- Aim of the task -
Take the material below and output exactly the run of lines from the one containing "intermetallic Ca4Mg2CoRh3 [C2]" down to the one containing "D019 MoIr3, Pd", with both included.

#### Information supplied ####

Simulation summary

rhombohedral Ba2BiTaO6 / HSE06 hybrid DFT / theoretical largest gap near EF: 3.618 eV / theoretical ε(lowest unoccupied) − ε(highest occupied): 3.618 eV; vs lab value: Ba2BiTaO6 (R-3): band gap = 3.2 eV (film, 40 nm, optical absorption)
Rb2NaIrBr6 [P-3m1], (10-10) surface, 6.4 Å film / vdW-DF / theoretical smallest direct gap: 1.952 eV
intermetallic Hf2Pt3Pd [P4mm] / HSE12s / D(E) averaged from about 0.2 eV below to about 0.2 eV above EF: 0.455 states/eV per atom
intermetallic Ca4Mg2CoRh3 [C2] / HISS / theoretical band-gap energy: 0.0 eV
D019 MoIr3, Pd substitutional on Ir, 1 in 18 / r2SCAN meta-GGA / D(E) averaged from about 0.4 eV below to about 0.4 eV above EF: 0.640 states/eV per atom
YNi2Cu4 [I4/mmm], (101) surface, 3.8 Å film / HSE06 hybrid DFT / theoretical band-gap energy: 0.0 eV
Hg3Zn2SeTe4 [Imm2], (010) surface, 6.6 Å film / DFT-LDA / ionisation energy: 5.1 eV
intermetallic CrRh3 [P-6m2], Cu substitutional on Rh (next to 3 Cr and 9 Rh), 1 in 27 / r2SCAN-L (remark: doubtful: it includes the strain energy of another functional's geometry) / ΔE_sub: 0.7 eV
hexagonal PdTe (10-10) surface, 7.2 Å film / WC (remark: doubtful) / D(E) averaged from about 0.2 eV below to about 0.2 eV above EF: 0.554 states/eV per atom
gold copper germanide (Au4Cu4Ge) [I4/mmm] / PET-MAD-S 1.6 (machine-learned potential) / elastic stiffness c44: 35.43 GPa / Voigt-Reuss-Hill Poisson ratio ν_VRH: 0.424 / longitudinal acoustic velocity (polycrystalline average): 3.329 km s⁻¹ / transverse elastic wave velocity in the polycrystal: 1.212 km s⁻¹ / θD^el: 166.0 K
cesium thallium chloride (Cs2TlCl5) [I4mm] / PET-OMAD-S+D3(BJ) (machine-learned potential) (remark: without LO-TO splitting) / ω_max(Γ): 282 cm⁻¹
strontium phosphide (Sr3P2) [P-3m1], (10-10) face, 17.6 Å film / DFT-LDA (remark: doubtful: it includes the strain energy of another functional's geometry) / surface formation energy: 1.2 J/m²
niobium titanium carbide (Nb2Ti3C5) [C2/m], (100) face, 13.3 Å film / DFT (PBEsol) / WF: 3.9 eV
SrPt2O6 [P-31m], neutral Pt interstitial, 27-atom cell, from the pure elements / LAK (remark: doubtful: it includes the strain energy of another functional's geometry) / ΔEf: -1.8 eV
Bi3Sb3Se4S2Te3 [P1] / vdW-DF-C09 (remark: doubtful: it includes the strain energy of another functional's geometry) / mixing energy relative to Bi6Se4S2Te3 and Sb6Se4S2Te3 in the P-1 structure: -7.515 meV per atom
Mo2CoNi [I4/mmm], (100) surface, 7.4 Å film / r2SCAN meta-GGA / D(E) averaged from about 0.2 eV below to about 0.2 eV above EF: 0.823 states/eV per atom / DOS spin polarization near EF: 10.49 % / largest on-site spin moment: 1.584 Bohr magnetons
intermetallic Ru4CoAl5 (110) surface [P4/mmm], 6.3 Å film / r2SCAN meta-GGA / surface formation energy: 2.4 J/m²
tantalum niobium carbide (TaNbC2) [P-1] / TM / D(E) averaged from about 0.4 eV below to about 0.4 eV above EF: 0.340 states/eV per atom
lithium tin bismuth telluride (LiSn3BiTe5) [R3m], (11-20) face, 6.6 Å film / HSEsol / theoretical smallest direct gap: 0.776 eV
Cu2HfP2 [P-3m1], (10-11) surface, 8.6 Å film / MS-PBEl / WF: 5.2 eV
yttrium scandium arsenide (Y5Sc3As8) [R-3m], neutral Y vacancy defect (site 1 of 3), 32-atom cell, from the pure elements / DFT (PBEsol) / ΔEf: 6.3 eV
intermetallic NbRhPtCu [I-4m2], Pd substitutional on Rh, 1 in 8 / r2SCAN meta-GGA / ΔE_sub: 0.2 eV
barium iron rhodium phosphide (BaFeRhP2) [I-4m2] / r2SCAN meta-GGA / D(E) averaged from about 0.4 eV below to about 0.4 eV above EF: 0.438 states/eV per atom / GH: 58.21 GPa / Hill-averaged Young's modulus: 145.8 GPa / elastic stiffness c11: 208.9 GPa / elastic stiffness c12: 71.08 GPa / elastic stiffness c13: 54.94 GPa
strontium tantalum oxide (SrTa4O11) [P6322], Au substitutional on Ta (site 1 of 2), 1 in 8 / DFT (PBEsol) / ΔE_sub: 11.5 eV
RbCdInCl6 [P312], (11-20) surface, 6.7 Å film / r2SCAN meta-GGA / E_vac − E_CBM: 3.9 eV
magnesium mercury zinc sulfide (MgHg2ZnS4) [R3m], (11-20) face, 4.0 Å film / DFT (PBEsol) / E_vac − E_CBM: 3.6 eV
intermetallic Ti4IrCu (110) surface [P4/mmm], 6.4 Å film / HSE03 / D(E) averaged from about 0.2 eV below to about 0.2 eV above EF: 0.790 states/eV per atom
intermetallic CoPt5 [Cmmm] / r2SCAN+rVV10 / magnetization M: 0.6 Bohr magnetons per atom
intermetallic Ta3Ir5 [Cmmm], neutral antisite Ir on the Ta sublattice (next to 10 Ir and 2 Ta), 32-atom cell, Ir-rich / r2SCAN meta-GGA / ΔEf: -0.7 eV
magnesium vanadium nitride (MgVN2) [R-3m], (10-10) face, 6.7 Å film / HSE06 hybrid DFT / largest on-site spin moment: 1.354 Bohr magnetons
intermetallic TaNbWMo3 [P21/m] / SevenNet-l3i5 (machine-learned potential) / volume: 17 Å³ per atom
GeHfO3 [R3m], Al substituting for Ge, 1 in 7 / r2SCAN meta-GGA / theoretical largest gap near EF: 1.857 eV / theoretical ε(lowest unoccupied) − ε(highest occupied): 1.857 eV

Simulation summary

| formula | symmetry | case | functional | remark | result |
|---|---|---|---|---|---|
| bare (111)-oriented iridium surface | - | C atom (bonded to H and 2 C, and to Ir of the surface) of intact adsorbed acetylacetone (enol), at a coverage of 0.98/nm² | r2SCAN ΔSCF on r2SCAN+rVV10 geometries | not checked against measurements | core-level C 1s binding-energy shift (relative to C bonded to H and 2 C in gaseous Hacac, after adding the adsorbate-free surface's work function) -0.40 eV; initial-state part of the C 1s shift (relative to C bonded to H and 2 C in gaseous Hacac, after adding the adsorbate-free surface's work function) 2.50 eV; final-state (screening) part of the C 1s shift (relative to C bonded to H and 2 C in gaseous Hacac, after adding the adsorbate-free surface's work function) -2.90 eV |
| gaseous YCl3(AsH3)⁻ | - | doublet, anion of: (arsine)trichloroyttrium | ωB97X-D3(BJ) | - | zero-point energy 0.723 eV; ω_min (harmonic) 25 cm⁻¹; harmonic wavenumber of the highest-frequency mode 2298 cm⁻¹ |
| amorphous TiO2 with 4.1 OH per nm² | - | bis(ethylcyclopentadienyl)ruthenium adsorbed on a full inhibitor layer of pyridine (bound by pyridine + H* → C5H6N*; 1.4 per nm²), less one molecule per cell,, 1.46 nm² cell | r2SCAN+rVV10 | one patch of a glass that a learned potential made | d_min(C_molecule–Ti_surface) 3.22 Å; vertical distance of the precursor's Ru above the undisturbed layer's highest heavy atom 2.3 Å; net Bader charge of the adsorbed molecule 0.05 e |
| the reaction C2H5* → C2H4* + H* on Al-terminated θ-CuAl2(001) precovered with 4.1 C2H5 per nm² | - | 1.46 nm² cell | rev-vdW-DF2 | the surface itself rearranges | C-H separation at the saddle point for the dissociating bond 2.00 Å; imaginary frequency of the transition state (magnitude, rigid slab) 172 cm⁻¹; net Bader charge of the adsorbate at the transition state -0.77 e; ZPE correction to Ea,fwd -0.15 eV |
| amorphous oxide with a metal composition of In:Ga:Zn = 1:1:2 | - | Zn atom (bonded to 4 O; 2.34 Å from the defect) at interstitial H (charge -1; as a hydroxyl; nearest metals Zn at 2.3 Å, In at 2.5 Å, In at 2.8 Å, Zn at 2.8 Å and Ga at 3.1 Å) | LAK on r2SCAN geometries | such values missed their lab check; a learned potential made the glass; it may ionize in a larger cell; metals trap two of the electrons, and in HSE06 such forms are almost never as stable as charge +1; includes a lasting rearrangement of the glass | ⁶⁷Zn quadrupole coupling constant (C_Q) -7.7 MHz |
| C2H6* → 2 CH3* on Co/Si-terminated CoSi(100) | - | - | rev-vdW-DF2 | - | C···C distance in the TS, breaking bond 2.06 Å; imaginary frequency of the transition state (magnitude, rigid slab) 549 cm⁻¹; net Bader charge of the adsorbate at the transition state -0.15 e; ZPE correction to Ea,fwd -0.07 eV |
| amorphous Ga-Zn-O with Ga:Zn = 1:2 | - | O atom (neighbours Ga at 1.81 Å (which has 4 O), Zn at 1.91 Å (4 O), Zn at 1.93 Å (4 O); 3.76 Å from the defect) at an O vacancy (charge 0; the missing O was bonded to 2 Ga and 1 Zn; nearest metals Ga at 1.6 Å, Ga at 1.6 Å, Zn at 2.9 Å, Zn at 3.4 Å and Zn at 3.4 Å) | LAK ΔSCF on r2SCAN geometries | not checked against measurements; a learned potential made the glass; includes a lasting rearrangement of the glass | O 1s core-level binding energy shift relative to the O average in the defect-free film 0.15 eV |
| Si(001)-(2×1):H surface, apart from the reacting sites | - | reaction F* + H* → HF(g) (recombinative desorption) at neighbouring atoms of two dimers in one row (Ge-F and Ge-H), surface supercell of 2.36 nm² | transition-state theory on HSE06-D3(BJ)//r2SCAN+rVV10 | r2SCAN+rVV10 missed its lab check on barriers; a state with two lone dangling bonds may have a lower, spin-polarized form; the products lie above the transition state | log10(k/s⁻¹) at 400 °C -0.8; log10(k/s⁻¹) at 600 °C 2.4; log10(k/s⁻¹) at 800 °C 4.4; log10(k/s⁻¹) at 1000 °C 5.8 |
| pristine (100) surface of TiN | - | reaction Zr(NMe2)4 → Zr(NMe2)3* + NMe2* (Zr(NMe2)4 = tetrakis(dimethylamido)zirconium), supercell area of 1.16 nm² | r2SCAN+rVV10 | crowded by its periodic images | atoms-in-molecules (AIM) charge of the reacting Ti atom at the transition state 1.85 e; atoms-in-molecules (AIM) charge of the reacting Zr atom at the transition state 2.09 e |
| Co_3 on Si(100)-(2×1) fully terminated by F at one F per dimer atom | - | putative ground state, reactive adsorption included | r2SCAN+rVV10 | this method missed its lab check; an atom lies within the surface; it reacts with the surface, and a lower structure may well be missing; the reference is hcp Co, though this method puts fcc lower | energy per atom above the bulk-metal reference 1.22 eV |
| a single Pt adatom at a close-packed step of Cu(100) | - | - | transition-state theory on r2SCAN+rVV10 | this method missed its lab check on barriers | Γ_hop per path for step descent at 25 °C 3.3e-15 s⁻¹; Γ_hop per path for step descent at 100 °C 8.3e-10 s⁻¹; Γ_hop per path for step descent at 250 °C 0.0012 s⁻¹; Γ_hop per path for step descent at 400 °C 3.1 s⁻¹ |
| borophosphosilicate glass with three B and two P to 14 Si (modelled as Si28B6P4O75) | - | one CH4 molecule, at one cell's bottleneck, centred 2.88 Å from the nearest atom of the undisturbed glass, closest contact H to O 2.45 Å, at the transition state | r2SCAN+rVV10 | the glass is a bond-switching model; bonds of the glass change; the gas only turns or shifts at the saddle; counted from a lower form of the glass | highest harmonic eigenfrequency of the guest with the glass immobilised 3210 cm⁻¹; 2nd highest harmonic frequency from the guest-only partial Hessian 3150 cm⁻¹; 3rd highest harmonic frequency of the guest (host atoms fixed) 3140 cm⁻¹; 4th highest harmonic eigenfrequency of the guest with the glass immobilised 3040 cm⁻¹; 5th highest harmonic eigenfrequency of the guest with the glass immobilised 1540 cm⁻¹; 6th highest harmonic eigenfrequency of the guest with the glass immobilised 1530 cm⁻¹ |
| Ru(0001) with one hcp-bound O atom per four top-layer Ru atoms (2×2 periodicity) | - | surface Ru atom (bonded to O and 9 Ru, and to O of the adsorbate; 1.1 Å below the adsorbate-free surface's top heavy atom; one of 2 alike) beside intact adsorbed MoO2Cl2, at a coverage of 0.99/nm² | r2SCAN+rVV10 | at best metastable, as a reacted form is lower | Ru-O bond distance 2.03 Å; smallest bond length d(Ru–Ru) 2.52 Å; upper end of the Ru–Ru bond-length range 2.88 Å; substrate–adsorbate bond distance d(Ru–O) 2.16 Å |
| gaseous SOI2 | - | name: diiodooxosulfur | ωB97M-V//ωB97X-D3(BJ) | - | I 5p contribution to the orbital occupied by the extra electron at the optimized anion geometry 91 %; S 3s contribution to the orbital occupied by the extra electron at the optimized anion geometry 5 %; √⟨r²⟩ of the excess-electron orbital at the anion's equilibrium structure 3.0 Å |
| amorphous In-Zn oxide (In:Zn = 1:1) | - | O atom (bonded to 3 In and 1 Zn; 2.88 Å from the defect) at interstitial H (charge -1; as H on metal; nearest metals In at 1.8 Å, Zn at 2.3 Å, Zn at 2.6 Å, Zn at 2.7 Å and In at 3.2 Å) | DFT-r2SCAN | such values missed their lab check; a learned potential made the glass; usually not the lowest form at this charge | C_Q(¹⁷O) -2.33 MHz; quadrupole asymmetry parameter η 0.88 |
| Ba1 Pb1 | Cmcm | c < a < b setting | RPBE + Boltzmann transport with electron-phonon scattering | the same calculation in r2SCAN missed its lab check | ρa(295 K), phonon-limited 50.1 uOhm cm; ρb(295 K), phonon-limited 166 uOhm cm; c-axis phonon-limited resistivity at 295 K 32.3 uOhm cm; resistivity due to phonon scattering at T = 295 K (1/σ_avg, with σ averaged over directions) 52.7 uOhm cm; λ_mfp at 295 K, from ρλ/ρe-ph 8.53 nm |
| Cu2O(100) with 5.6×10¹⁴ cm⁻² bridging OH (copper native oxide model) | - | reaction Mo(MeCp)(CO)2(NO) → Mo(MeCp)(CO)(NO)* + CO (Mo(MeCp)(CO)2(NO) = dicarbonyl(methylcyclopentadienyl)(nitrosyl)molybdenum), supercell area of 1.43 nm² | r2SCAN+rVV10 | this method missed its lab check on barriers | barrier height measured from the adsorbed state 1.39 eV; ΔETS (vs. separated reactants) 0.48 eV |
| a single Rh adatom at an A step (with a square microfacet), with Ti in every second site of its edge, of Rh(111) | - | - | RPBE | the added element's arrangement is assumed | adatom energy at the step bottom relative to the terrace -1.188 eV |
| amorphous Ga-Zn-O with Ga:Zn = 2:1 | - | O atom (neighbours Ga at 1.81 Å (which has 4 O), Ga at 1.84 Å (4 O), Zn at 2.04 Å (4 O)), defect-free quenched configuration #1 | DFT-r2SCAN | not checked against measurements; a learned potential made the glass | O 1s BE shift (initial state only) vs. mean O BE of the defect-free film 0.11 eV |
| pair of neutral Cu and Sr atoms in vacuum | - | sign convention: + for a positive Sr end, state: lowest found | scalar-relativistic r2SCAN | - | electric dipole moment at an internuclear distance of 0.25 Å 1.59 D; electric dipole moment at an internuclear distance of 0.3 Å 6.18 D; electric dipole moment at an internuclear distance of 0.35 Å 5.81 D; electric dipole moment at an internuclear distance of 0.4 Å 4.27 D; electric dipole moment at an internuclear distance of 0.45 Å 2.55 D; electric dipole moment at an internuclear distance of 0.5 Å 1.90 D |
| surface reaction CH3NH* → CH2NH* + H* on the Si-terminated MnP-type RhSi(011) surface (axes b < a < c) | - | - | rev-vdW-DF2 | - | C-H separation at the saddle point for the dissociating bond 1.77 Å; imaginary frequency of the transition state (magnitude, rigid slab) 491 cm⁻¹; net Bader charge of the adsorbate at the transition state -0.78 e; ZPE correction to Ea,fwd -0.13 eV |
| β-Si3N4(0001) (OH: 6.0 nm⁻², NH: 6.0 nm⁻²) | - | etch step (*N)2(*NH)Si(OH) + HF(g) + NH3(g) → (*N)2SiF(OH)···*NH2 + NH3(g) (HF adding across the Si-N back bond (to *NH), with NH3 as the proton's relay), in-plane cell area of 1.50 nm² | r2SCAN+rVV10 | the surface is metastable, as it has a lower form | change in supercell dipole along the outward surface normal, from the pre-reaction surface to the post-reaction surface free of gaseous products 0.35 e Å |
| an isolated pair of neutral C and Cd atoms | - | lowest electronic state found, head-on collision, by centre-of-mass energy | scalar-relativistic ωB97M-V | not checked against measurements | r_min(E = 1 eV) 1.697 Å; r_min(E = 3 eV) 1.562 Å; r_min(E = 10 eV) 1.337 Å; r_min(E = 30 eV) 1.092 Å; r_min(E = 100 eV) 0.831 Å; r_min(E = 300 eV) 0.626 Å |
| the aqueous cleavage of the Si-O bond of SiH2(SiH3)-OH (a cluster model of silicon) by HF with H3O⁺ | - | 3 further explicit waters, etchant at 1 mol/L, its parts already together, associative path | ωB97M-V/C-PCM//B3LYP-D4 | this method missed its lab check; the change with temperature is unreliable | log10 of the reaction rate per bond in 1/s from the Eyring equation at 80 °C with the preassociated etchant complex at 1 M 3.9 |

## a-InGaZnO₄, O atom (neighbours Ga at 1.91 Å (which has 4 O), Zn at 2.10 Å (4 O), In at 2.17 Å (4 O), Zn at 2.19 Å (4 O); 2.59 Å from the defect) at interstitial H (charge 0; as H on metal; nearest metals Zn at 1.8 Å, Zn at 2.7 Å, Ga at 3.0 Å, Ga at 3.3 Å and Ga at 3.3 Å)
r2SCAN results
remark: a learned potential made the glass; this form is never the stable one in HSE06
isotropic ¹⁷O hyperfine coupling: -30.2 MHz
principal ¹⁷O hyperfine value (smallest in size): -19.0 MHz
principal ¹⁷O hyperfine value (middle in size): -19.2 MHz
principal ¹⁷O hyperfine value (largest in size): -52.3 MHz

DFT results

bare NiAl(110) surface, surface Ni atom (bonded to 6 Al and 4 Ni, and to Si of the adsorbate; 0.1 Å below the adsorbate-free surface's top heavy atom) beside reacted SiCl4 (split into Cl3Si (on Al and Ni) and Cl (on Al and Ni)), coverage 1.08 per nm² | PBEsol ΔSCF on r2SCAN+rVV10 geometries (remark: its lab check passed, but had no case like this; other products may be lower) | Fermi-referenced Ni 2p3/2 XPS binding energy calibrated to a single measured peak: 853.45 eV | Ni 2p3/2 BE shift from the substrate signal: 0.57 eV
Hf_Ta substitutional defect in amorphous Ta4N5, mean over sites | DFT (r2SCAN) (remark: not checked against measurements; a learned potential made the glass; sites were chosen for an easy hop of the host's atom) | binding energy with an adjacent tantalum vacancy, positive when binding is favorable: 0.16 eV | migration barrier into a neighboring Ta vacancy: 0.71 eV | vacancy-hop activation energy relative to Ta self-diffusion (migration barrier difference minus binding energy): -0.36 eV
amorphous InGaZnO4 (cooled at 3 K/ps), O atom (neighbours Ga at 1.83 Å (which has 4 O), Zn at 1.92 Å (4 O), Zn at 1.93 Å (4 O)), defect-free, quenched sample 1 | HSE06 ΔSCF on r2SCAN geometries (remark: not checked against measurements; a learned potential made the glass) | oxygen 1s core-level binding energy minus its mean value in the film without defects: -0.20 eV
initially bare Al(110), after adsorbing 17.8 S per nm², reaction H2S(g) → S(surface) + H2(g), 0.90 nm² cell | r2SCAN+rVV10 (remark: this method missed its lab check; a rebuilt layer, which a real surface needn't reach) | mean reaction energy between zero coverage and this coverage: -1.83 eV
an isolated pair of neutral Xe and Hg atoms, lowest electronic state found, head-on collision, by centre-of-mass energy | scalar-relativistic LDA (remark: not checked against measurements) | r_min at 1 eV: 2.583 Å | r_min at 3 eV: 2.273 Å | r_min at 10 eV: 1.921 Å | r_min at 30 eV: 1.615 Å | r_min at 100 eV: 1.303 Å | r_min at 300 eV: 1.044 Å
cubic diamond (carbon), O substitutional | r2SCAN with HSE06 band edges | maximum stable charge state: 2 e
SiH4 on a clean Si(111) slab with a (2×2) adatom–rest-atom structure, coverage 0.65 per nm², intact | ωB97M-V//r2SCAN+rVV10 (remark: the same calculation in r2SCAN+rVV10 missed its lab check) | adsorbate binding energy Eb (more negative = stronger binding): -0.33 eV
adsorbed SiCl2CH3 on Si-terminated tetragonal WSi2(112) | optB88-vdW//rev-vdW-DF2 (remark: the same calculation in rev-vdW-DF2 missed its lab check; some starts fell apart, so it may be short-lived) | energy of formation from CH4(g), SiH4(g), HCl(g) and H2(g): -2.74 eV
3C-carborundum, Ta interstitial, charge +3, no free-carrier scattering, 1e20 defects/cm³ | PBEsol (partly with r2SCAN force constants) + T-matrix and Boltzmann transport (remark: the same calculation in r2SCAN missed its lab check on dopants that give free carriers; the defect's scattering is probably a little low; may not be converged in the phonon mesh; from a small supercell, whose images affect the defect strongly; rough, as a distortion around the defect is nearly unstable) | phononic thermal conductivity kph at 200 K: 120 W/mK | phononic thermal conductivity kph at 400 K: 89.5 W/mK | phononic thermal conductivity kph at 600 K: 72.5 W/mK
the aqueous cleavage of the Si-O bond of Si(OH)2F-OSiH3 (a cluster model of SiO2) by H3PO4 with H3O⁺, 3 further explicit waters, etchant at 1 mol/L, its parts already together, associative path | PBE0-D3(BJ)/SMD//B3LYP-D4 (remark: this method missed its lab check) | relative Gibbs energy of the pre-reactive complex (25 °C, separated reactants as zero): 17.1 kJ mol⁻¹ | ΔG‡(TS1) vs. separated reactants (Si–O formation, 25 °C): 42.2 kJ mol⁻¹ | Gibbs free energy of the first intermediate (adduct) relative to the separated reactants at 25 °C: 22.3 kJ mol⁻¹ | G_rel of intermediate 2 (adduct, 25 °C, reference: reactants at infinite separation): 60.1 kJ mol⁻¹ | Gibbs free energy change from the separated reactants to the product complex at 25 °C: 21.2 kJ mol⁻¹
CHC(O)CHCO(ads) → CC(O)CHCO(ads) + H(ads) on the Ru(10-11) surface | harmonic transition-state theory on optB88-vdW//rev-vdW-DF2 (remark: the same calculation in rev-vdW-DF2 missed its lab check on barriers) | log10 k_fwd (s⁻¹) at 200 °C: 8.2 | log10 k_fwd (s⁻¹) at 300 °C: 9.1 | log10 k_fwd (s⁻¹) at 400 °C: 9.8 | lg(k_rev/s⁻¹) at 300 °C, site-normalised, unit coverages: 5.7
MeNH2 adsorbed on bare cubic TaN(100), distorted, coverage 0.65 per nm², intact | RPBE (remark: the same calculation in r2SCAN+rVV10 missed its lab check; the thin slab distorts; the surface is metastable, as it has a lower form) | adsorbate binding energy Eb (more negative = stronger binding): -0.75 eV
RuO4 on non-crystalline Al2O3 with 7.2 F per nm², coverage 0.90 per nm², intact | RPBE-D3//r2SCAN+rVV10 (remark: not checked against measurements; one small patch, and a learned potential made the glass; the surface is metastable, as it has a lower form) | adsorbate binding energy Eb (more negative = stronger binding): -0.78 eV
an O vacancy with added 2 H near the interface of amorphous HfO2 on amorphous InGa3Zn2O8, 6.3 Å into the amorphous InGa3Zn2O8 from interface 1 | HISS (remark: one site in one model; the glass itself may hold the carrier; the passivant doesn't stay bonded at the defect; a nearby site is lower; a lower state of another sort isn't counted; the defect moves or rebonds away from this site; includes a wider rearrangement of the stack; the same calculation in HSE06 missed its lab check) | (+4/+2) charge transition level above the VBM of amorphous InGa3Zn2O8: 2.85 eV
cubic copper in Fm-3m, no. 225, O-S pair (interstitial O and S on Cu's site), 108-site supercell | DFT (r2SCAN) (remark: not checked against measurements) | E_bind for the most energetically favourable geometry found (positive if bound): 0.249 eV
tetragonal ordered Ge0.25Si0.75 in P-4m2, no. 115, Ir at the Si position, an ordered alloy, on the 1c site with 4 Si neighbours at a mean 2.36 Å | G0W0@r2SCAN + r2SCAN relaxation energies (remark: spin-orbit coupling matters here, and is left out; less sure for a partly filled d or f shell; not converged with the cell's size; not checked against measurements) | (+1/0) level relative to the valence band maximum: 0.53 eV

####

- Answer to this task -
intermetallic Ca4Mg2CoRh3 [C2] / HISS / theoretical band-gap energy: 0.0 eV
D019 MoIr3, Pd substitutional on Ir, 1 in 18 / r2SCAN meta-GGA / D(E) averaged from about 0.4 eV below to about 0.4 eV above EF: 0.640 states/eV per atom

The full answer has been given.